━━ Excerpt provided ━━
ULIPs: Provide Tax Benefits under section 80C.
MFs: Returns on equity MF's are exempt from long term capital gains tax. (Unless tax laws
change in the future).
ULIPs: We are moving from EEE to EET. No clarity if ULIPs will be taxed under EET.
MFs: Tax liabilities when moving across from debt to equity funds.(Returns from debt MF's are
taxed.)
ULIPs: Very flexible in moving between equity and debt funds(not tax implications until
maturity of the policy
Strings Attached(fine print)
MFs: None so ever. At most you pay a small exit load if any.
ULIPs: Some strings attached for your policy to be in effect. Minimum number of premiums
need to be paid. Minimum fund balance need to be always maintained. (I personally donot like
policies which say pay three years premium and get insurance cover for the next 25 years
since there are a lot of ifs and butts involved. A lot of assumptions made and nothing is in
your hand, it could turn out your fund balance might be exhausted after just 12 years of
insurance cover).

ADVANTAGES ULIPS

1. Can easily rebalance your risk between equity and debt without any tax implications.
2. Best suited for medium risk taking individuals who wish to invest in equity and debt
funds(atleast 40% or higher exposure to debt).
3. No additional tax burden for those investing mainly in debt unlike in MFs.

ADVANTAGE MFS

1. Better returns than ULIPs.

2. Lower charges than ULIPs.


3. Very flexible and enables you to switch your investments from non
performing MF's to better performing MFs
4. Very Liquid can be redeemed at anytime.
5. Best suited for medium to high risk taking individuals who wish to invest a
significant portion in equity funds(atleast 65% exposure in equities).
━━━
## What is being asked
Using the excerpt on ULIPs and MFs, decide whether each statement below agrees with it. Reply yes or no for each, and quote the words that settle the matter.
(a) MFs have higher charges than ULIPs.
(b) Returns from debt MFs are taxed.
(c) A policyholder with a ULIP may let the fund balance fall below any minimum.
━━ Stored data ━━
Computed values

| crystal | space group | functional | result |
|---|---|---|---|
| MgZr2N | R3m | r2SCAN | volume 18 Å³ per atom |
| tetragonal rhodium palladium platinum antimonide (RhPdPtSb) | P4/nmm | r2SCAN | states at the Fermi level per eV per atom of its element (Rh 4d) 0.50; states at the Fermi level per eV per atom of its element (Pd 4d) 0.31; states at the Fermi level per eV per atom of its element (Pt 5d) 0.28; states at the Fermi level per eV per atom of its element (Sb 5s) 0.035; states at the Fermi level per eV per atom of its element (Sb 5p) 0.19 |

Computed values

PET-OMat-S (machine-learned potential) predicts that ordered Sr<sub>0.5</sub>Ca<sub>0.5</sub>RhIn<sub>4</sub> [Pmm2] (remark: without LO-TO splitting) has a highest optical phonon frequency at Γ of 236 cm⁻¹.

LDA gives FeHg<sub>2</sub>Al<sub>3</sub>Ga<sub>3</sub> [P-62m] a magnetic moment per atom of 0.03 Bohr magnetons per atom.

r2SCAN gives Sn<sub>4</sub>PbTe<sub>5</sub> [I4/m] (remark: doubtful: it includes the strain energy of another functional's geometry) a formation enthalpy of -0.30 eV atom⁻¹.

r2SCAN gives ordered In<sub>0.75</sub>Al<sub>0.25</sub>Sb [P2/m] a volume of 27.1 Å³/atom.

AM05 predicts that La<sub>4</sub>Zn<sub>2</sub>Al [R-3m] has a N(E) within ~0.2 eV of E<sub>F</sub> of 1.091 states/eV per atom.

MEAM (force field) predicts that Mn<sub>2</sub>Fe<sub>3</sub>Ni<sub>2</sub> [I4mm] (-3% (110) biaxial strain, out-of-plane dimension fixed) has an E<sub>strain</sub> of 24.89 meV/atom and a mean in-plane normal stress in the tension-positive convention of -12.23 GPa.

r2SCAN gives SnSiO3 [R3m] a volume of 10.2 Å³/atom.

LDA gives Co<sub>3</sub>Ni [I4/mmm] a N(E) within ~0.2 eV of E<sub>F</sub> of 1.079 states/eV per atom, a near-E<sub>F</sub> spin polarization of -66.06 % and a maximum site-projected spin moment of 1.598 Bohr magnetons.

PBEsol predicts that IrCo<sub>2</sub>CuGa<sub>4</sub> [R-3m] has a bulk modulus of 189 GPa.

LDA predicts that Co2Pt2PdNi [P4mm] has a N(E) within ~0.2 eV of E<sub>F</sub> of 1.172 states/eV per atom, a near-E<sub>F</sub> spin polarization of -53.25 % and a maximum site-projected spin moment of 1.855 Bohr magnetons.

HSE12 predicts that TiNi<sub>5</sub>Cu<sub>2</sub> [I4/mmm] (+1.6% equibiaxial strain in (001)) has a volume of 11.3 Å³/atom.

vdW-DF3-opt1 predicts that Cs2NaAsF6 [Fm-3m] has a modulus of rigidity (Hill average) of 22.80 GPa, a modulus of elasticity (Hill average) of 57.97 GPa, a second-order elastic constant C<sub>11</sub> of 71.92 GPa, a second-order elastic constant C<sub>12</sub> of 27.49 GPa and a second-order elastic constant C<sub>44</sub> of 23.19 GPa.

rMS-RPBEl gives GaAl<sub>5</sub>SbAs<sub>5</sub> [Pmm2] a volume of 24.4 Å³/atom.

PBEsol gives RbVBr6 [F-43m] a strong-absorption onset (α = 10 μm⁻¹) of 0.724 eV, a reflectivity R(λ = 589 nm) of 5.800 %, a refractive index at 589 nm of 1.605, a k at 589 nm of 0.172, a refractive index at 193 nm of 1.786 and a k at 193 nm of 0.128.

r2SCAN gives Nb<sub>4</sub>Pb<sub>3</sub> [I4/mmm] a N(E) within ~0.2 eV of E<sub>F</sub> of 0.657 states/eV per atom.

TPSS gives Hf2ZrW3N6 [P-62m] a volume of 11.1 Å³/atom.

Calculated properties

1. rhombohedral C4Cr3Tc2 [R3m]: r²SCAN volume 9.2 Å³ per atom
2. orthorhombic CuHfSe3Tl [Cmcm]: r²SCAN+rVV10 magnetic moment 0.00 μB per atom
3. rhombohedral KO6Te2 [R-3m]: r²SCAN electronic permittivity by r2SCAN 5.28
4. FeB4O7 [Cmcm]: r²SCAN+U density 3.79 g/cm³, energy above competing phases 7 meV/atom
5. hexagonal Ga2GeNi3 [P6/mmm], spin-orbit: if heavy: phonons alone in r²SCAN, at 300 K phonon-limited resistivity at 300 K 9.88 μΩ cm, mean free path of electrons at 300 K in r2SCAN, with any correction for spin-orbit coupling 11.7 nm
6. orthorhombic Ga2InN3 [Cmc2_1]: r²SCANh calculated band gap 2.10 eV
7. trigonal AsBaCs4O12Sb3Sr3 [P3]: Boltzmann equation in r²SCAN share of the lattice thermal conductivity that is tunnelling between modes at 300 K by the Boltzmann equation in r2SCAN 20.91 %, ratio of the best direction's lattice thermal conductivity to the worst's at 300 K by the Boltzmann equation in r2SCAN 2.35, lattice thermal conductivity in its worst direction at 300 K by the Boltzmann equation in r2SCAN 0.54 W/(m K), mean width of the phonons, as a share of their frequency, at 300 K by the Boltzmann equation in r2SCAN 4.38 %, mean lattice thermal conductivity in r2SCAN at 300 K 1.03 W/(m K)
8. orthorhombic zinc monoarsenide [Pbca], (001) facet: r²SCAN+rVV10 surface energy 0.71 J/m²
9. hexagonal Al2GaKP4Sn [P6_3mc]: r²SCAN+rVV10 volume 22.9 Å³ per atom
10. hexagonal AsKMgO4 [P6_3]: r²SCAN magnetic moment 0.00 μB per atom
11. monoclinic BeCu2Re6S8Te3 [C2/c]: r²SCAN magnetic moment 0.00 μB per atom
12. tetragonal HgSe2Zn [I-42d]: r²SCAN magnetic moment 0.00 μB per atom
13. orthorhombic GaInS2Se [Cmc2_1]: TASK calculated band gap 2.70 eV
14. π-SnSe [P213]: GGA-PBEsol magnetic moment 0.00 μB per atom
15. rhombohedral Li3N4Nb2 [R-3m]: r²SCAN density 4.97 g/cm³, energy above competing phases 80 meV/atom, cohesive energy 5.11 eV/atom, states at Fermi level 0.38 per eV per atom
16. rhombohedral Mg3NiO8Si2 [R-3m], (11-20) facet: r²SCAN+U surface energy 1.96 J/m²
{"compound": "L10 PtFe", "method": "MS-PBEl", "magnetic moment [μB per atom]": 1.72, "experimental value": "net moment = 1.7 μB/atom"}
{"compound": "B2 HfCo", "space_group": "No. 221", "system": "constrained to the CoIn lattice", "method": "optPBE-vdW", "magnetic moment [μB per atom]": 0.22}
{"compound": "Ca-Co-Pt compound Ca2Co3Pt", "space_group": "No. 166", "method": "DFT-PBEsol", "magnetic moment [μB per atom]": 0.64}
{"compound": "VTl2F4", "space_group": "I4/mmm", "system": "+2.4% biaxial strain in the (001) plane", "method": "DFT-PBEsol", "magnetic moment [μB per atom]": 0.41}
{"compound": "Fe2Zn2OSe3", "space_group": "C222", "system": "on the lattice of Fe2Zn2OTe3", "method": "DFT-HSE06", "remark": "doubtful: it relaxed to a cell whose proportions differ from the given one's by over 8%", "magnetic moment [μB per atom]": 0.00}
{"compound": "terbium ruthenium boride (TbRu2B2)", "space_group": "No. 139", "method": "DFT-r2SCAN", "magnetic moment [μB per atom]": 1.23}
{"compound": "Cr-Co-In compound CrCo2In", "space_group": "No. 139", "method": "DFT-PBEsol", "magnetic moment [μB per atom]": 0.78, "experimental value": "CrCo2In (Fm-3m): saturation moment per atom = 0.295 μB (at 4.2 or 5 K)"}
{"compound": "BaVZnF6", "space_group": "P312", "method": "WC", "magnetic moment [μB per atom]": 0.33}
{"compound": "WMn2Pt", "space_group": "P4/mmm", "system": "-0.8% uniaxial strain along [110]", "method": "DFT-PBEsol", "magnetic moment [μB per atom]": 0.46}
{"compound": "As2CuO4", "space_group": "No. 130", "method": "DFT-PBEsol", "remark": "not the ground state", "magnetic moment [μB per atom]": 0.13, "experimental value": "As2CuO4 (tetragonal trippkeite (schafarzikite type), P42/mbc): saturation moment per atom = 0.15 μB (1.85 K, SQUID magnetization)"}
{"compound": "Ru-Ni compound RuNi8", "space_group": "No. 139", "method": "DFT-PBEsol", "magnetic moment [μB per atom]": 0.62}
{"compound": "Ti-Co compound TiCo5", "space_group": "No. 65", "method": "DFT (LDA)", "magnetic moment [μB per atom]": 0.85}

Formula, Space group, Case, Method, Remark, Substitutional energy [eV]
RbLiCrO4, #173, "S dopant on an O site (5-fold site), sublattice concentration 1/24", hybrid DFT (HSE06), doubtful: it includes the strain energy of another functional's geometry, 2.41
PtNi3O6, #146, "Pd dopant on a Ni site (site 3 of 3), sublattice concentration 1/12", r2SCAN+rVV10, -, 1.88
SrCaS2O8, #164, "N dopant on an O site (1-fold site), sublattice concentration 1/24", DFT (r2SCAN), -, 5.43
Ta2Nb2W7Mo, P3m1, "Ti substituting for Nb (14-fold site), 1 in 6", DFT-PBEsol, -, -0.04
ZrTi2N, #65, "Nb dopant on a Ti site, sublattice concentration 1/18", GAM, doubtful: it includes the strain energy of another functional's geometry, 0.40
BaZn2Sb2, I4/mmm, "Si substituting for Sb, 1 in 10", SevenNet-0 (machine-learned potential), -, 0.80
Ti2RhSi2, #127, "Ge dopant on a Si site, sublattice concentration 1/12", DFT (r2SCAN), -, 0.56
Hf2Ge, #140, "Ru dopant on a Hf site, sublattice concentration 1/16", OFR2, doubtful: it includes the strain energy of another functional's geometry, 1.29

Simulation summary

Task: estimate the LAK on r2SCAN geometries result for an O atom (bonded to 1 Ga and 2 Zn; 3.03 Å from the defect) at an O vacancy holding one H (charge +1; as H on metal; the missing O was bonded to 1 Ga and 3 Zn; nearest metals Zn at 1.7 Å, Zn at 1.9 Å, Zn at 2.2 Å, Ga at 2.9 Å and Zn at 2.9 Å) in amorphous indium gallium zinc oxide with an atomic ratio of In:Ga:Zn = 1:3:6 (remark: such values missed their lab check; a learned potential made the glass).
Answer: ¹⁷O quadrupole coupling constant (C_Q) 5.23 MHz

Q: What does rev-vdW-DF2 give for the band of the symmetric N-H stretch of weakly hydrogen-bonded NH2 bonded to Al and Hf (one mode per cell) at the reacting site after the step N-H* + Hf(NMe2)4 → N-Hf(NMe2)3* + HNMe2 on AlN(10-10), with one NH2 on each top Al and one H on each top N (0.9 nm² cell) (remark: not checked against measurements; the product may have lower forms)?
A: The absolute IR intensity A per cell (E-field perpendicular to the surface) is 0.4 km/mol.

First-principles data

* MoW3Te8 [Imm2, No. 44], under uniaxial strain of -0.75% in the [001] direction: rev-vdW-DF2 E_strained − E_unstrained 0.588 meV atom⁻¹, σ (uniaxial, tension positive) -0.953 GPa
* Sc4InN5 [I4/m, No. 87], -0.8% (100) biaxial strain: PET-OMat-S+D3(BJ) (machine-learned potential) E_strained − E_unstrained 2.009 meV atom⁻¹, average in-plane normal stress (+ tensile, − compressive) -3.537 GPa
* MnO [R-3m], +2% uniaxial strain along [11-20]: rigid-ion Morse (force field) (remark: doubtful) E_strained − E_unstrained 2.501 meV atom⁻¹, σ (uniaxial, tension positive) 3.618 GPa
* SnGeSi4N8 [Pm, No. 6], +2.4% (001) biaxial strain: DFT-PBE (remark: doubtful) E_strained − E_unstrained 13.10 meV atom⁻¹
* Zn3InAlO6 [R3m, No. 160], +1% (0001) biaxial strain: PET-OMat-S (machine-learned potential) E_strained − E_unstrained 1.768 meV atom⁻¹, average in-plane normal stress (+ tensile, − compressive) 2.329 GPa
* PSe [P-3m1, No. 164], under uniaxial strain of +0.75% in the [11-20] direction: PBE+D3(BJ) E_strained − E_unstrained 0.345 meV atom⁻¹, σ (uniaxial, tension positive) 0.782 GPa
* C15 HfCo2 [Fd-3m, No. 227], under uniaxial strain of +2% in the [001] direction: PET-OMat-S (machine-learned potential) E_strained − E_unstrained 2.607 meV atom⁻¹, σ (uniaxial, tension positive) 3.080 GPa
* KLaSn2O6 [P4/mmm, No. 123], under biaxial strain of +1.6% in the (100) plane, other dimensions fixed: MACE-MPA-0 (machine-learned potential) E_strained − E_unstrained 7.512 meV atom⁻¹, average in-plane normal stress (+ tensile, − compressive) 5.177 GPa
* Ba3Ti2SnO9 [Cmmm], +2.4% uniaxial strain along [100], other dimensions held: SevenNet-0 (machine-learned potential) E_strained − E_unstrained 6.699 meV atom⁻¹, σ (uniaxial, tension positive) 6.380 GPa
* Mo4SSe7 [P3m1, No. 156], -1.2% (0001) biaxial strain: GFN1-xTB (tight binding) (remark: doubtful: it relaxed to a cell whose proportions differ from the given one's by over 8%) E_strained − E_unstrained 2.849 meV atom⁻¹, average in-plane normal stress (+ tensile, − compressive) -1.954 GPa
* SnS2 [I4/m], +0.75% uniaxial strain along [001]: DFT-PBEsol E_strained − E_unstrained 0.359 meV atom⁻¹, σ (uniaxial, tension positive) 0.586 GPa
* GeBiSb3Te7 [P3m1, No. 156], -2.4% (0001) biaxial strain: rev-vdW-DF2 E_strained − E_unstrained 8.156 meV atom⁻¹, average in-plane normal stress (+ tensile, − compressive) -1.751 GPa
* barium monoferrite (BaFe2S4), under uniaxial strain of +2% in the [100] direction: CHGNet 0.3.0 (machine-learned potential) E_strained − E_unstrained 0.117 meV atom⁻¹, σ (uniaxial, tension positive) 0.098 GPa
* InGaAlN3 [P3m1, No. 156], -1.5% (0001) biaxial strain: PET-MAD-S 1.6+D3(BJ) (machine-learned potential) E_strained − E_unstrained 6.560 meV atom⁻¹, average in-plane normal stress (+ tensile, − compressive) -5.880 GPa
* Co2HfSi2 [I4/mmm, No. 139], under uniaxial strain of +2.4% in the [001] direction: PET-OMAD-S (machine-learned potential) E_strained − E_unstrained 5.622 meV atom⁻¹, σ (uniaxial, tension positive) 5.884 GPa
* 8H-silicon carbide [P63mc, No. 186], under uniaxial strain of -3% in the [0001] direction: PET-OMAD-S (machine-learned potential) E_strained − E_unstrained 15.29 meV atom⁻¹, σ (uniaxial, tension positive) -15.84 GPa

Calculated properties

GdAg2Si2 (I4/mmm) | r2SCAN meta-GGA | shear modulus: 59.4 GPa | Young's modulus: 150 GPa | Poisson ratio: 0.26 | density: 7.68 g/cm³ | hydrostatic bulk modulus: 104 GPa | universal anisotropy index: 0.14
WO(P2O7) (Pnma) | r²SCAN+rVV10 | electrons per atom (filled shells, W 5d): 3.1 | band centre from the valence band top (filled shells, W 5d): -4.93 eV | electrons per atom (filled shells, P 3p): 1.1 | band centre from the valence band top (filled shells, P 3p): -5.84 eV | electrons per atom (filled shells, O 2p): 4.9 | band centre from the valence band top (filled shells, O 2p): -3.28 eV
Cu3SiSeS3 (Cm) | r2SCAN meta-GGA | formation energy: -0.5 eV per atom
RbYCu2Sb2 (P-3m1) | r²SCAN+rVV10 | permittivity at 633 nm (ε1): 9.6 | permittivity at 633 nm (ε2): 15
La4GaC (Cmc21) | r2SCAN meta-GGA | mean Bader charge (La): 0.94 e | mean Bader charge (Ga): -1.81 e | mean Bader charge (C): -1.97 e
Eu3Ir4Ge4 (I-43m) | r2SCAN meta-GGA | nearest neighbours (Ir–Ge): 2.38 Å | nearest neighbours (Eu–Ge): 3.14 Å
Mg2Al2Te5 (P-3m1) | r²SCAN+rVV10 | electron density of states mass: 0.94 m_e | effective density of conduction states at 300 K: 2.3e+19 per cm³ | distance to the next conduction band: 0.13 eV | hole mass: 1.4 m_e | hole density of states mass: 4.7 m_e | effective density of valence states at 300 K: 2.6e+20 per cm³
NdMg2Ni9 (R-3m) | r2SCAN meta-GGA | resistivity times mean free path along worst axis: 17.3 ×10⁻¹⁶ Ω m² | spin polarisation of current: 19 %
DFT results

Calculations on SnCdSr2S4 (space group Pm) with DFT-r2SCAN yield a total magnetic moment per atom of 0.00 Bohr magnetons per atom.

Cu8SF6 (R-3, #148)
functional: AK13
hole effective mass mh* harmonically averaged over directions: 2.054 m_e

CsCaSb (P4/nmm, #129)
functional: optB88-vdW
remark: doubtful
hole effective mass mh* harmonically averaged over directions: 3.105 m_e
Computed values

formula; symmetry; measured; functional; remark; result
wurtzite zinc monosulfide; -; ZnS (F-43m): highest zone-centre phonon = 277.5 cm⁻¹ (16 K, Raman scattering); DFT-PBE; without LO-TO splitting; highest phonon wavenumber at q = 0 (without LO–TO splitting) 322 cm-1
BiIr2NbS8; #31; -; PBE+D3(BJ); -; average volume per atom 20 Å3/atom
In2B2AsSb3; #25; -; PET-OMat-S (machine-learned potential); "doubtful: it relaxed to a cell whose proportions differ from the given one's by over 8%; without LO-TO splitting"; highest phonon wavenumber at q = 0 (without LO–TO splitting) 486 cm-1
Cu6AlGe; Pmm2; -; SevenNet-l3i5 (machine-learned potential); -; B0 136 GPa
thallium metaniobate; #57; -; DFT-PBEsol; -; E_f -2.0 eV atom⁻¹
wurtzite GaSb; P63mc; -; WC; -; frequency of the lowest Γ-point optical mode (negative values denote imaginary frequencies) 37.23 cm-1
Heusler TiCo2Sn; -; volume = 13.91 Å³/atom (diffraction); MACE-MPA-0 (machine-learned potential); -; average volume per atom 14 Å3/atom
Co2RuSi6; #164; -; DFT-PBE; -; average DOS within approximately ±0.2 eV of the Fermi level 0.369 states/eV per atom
━━━
## Your solution
(a) No: "Lower charges than ULIPs."
(b) Yes: "Returns from debt MF's are taxed."
(c) No: "Minimum fund balance need to be always maintained."